§ **Exercise brief**
List every operating system that the article below on Fraunhofer's audio technology names as one where recent versions of Skype have very good echo cancellation.

In the world where chip technology improves exponentially, acoustic engineering isn't so simple and it presents a huge hurdle to overcome to the world of telephony and video conferencing.  Fraunhofer IIS (inventors of MPEG-1 Layer 3 AKA MP3) seeks to tackle this challenge and showed off some of its research and upcoming products at VON.
Written by George Ou, Contributor

In the world where chip technology improves exponentially, acoustic engineering isn't so simple and it presents a huge hurdle to overcome to the world of telephony and video conferencing.  Fraunhofer IIS (inventors of MPEG-1 Layer 3 AKA MP3) seeks to tackle this challenge and showed off some of its research and upcoming products at VON.x 2008.

The first demonstration given to me was echo cancellation technology that prevents sound coming out of a speaker from reentering the microphone.  This is one of the most annoying things about using PC telephony like Skype since Skype lacks good echo cancellation technology[update 3/20/2008 - Recent versions of Skype now have very good echo cancellation on Windows, Mac, and Linux.  I still experienced some problems because the clients on the other end were using older versions of Skype.]  When you connect to someone using a speaker and microphone, you can often hear yourself talking a split second after you speak and it's incredibly annoying.  With Fraunhofer's echo cancellation technology, that problem virtually disappeared.

§ **Data segment**
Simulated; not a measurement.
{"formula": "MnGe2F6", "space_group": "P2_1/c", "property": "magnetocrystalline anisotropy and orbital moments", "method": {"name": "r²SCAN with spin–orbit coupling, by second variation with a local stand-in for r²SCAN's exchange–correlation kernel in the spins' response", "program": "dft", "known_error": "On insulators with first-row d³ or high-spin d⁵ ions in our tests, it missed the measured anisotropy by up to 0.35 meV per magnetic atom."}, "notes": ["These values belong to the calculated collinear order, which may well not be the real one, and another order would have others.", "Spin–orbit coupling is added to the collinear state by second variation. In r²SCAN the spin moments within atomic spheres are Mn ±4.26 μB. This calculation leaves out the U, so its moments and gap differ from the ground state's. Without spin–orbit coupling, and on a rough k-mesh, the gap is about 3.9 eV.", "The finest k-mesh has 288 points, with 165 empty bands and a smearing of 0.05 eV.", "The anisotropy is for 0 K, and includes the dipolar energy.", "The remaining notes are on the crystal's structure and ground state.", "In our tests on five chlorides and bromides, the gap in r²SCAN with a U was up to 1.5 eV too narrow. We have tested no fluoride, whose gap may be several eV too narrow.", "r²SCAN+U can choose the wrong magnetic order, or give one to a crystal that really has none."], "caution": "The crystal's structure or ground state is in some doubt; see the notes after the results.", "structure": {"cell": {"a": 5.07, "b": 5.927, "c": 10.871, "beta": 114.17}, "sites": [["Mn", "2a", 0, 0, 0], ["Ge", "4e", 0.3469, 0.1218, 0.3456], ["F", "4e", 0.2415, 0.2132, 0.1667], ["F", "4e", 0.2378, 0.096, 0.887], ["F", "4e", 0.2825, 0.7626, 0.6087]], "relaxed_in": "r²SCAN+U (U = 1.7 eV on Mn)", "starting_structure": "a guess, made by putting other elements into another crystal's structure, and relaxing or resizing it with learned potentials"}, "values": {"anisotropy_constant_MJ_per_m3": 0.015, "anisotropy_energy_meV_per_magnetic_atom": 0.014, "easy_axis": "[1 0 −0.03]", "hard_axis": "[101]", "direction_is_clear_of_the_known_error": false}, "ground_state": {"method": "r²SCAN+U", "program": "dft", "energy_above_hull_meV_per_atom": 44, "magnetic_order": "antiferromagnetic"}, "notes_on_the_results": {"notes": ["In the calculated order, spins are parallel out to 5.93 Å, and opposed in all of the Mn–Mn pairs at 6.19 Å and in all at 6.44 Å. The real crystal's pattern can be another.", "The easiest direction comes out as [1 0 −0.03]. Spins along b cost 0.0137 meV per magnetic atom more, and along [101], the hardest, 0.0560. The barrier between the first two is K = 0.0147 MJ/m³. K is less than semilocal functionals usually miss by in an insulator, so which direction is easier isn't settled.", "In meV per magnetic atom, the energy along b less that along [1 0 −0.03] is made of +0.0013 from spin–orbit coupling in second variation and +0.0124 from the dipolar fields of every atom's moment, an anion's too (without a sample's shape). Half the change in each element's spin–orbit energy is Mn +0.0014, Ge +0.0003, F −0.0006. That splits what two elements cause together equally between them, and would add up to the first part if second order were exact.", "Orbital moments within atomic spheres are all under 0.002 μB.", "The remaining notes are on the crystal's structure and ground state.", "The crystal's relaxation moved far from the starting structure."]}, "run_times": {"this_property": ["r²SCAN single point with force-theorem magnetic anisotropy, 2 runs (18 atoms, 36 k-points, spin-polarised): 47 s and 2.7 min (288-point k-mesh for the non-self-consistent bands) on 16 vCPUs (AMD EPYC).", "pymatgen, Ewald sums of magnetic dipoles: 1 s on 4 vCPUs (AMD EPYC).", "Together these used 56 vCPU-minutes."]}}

§ **Written solution**
Windows, Mac, Linux